The cost of the reverse osmosis system is approximately $22,000.
A vacuum pump and sap extractor is also added to the process in year three. This along with additional taps, drums, and storage tanks have capital expenditures of $50,981, as detailed in Appendix # 4. This amount have been increased to $54,000 to bring in a contingency factor ($48,600 net of ITC). Please note that an additional $4,000 ($3,600 net of ITC) is required for building additions. These costs are required to ensure the reverse osmosis equipment is properly heated and safeguarded.
Year four has The Maple Syrup Company again doubling in operation. We will go from 10,000 taps to 20,000 taps. This requires the same amount of expenditures as were incurred in year three plus the costs for an additional 5,000 taps. It was also recommended that a finishing unit be put in place in order to increase efficiency at this level.
The quotation for capital expenditures for year 4 as outlined in Appendix # 4 totals $62,691 ($53,676 + $9,015). To be objective, however, we increased this to $65,000. Once again, this amount is reduced to $58,500 after ITC has been recognized.
We intend to remain at the 20,000 tap level throughout year five. Therefore, no capital expenditure for equipment if expected for year five.
Please note, we have not taken into consideration the GST amounts. The The Maple Syrup Company will immediately become a registrant as required by the Goods and Services Tax Act. The partnership will apply for and will request to receive a refund of the entire GST balances every month, thus we felt it would be more appropriate to exclude these amounts from our plan.

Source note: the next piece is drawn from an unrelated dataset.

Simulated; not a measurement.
{"formula": "Cr3Co3B8", "space_group": "Pmm2", "property": "orbital make-up of the electronic states", "method": {"name": "r²SCAN, with Löwdin's projections of the states", "program": "our DFT code", "known_error": "In our tests on 61 crystals, our DFT code and VASP agreed within 0.05 eV on a centre and 1 point on a share nine times in ten, but another choice of orbitals often changes a share by 10 to 60% of itself, and typically moves a centre by 0.1 eV, or by 0.3 for an early metal's d and 0.7 for a metal's p."}, "notes": ["Our DFT code projects the states on free atoms' orbitals, made orthogonal by Löwdin's method, and our own script averages over energy, so counts and shares are approximate.", "A shell's centre is the mean energy of the middle 80% of its filled states, over all its element's atoms, and its marks are the means around their 10% and 90% points. Its count includes its share of the bonds, so a formally empty shell has one too.", "Energies are from the Fermi level, and states are counted down to −12 eV, or −17 for Cr 3d and B 2p. A shell may have gaps between its marks, so its centre is a mean and needn't be a level. Weight in a distant band can pull a mark far out, and the centre too.", "Densities of states are of both spins, and are converged to about 5%, except beside narrow peaks and in dips. Those at the Fermi level are averaged over about 0.1 eV, so beside a steep edge they take in its tail.", "The rest of the states lies in shells that aren't named, such as most elements' outer s, or in no orbital, as between the atoms. Most metals' empty p shells aren't projected on, so their neighbours' counts and shares take in part of that weight.", "The remaining notes are on the crystal's structure and ground state.", "r²SCAN puts the magnetic metals Cr, Fe and Co too low in energy beside many of their compounds, so one that has been made can seem unstable, most of all where that element is among its competing phases."], "caution": "The crystal's structure or ground state is in some doubt; see the notes after the results.", "values": {"filled_shells": {"Cr 3d": {"electrons_per_atom": 5.2, "centre_eV": -2.96, "lower_mark_eV": -7.5, "upper_mark_eV": -0.5}, "Co 3d": {"electrons_per_atom": 7.8, "centre_eV": -2.45, "lower_mark_eV": -5.3, "upper_mark_eV": -0.7}, "B 2p": {"electrons_per_atom": 2.6, "centre_eV": -6.0, "lower_mark_eV": -10.7, "upper_mark_eV": -2.9}}, "states_at_the_fermi_level_per_eV_per_atom": 0.38, "mean_states_per_eV_per_atom_in_ranges_from_the_fermi_level": {"−1.5 to 0 eV": 0.72, "−0.3 to 0 eV": 0.42, "0 to 0.3 eV": 0.4, "0 to 1.5 eV": 0.52}, "shares_at_the_fermi_level_percent": {"Cr 3d": 52, "Co 3d": 35, "B 2p": 11, "the rest": 2}, "states_at_the_fermi_level_per_eV_per_atom_of_its_element": {"Cr 3d": 0.92, "Co 3d": 0.62, "B 2p": 0.076}}, "structure": {"cell": {"a": 2.917, "b": 2.952, "c": 12.413}, "sites": [["Cr", "1a", 0, 0, 0], ["Cr", "1b", 0, 0.5, 0.1894], ["Cr", "1c", 0.5, 0, 0.6818], ["Co", "1a", 0, 0, 0.3712], ["Co", "1d", 0.5, 0.5, 0.5001], ["Co", "1d", 0.5, 0.5, 0.8631], ["B", "1a", 0, 0, 0.5351], ["B", "1a", 0, 0, 0.8284], ["B", "1b", 0, 0.5, 0.6124], ["B", "1b", 0, 0.5, 0.7514], ["B", "1c", 0.5, 0, 0.1198], ["B", "1c", 0.5, 0, 0.2588], ["B", "1d", 0.5, 0.5, 0.0394], ["B", "1d", 0.5, 0.5, 0.3357]], "relaxed_in": "r²SCAN", "starting_structure": "a calculated one, made by putting other elements into a structure from the Materials Project or the Crystallography Open Database and relaxing it with the learned potential PET-OMat"}, "ground_state": {"method": "r²SCAN", "program": "our DFT code", "energy_above_hull_meV_per_atom": 25, "magnetic_order": "ferrimagnetic", "kind_of_order_is_decided_in_this_method": false}, "notes_on_the_results": {"notes": ["Within 1.5 eV of the Fermi level the density of states, per eV and atom and averaged over about 0.1 eV, is highest (1.13) at −0.85 eV. It stays above half of that from −1.58 to −0.48 eV, which reaches beyond those 1.5 eV. Within 1.5 eV of the Fermi level it is lowest (0.38) at +0.05 eV.", "The remaining notes are on the crystal's structure and ground state.", "The magnetic order is undecided, since the lowest states are too close to rank with confidence. DFT often gives a metal weak moments that the real one lacks, so this one's may not be real."]}, "run_times": {"this_property": ["Our DFT code, r²SCAN single point with density of states (28 atoms, 216 k-points, 1,452-point k-mesh for the density of states, spin-polarised): 5.6 min on 16 vCPUs (AMD EPYC)."]}}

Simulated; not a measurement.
{"formula": "La3NiSn", "space_group": "P6_3/mmc", "property": "relaxed structure and formation energy", "method": {"name": "r²SCAN", "program": "dft", "known_error": "On alloys and other crystals with few anions or none in our tests, it missed measured formation enthalpies by 0.05 eV per atom and volumes by 1.5% on average. Its competing phases and elements may have used any of our builds. Put on one zero, their energies agreed within 0.13 meV per atom in nine of ten, but about one magnetic run in fifty ended in another state."}, "notes": ["A learned potential took the relaxation's first steps, and DFT finished it. No distortion of lower symmetry was looked for, except any that an order of spins or orbitals brings, so the crystal may be unstable against one.", "The values with spin–orbit coupling rest on a further run, with no atom moved. All the others leave it out.", "The hull is built from a list of measured and predicted phases of these elements, in the same method. Most of those were relaxed by a learned potential and then loosely by DFT, which in a few left the potential's cell as it was.", "In our tests the cohesive energies of 22 transition metals missed by 0.4 eV per atom on average, and a compound carries its elements' errors in proportion.", "The states at the Fermi level are averaged over about 0.1 eV.", "The formation energy is relative to double hcp La, ferromagnetic fcc Ni and grey Sn.", "Our list of phases has no other structure of this formula, so none was compared.", "r²SCAN puts grey tin, the reference for Sn, about 0.1 eV per atom too far below white tin, the metal (against the real difference in Mehl et al., arXiv:2010.07168). So a metal's formation energy can be about 0.1 eV too high for each Sn atom, as our fit to measured intermetallics also finds, with a wide scatter. That changes its energy above the hull only where elemental Sn is a competing phase."], "structure": {"cell": {"a": 7.556, "c": 5.786}, "sites": [["La", "6h", 0.8175, 0.635, 0.25], ["Ni", "2a", 0, 0, 0], ["Sn", "2c", "1/3", "2/3", 0.25]], "relaxed_in": "r²SCAN", "before_relaxation": {"source": "a calculated one from the Alexandria database", "space_group": "P6_3/mmc", "cell": {"a": 7.549, "c": 5.818}, "sites": [["La", "6h", 0.8168, 0.6336, 0.25], ["Ni", "2a", 0, 0, 0], ["Sn", "2c", "1/3", "2/3", 0.25]]}}, "values": {"formation_energy_eV_per_atom": -0.49, "energy_above_hull_meV_per_atom": 79, "cohesive_energy_eV_per_atom": 4.43, "band_gap_eV": 0.0, "states_at_fermi_level_per_eV_per_atom": 1.21, "unenhanced_sommerfeld_coefficient_mJ_per_K2_per_mol_of_atoms": 2.86, "density_g_per_cm3": 6.9, "volume_Å3_per_atom": 28.61, "magnetic_order": "none", "formation_energy_with_spin_orbit_eV_per_atom": -0.49, "band_gap_with_spin_orbit_eV": 0.0, "states_at_fermi_level_with_spin_orbit_per_eV_per_atom": 1.21, "dimensions_of_bonding": 3, "is_polar": false, "nearest_neighbours_Å": {"La–Ni": 2.79, "La–Sn": 3.5}, "neighbours": {"La": "2 Ni at 2.79 Å (62° apart), 6 La (2 at 3.42 and 4 at 3.75 Å) and 4 Sn (2 at 3.50 and 2 at 3.78 Å)", "Ni": "6 La at 2.79 Å and 2 Ni at 2.89 Å", "Sn": "12 La (6 at 3.50 and 6 at 3.78 Å) [anticuboctahedron]"}, "lowest_mixture_of_other_formulas": [{"formula": "La5NiSn2", "space_group": "Pbam", "share_of_atoms": 0.8, "formation_energy_eV_per_atom": -0.645, "structure_is_by_analogy": true}, {"formula": "LaNi", "space_group": "Cmcm", "share_of_atoms": 0.2, "formation_energy_eV_per_atom": -0.264, "structure_is_from": "the Materials Project"}], "energy_above_that_mixture_meV_per_atom": 79}, "notes_on_the_results": {"notes": ["No lower state came from starting with parallel or opposed spins."]}, "run_times": {"relaxation_and_ground_state": ["The learned potential PET-OMat, first guess at the structure, which DFT may not use (10 atoms): 7 s on 4 vCPUs (Intel Xeon).", "r²SCAN single point, 10 runs (10 atoms): from 12 s (150 k-points, light settings) to 59 s (150 k-points, spin-polarised, light settings) on 4 vCPUs (AMD EPYC), summing to 4.2 min.", "r²SCAN single point, 8 runs (spin-polarised, light settings): from 15 s (20 atoms, 75 k-points) to 37 s (20 atoms, 108 k-points) on 16 vCPUs (AMD EPYC), summing to 3.6 min.", "r²SCAN relaxation (10 atoms, 175 k-points, 5 steps): 13 s on 16 vCPUs (AMD EPYC).", "r²SCAN single point with band energies (10 atoms, 189 k-points, bands at 96 k-points): 11 s on 16 vCPUs (AMD EPYC).", "r²SCAN single point with density of states (10 atoms, 80 k-points, 640-point k-mesh for the density of states): 20 s on 4 vCPUs (AMD EPYC).", "r²SCAN+SOC single point with density of states (10 atoms, 80 k-points, 640-point k-mesh for the density of states): 32 s on 16 vCPUs (AMD EPYC).", "Together these used 91 vCPU-minutes."]}}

The total capital expenditures of The Maple Syrup Company, other than capitalized labour, over its initial five (5) years total $170,100. The partners intend to invest $20,000 by way of cash injections and provide a woodlot valued at $75,000, for a total of $95,000. At various intervals, they wish to borrow from Farm Credit Corporation the balance required to finance this project. A review of the balance sheet will reveal that at the end of year five, the outstanding debt owing to Farm Credit will be $141,865.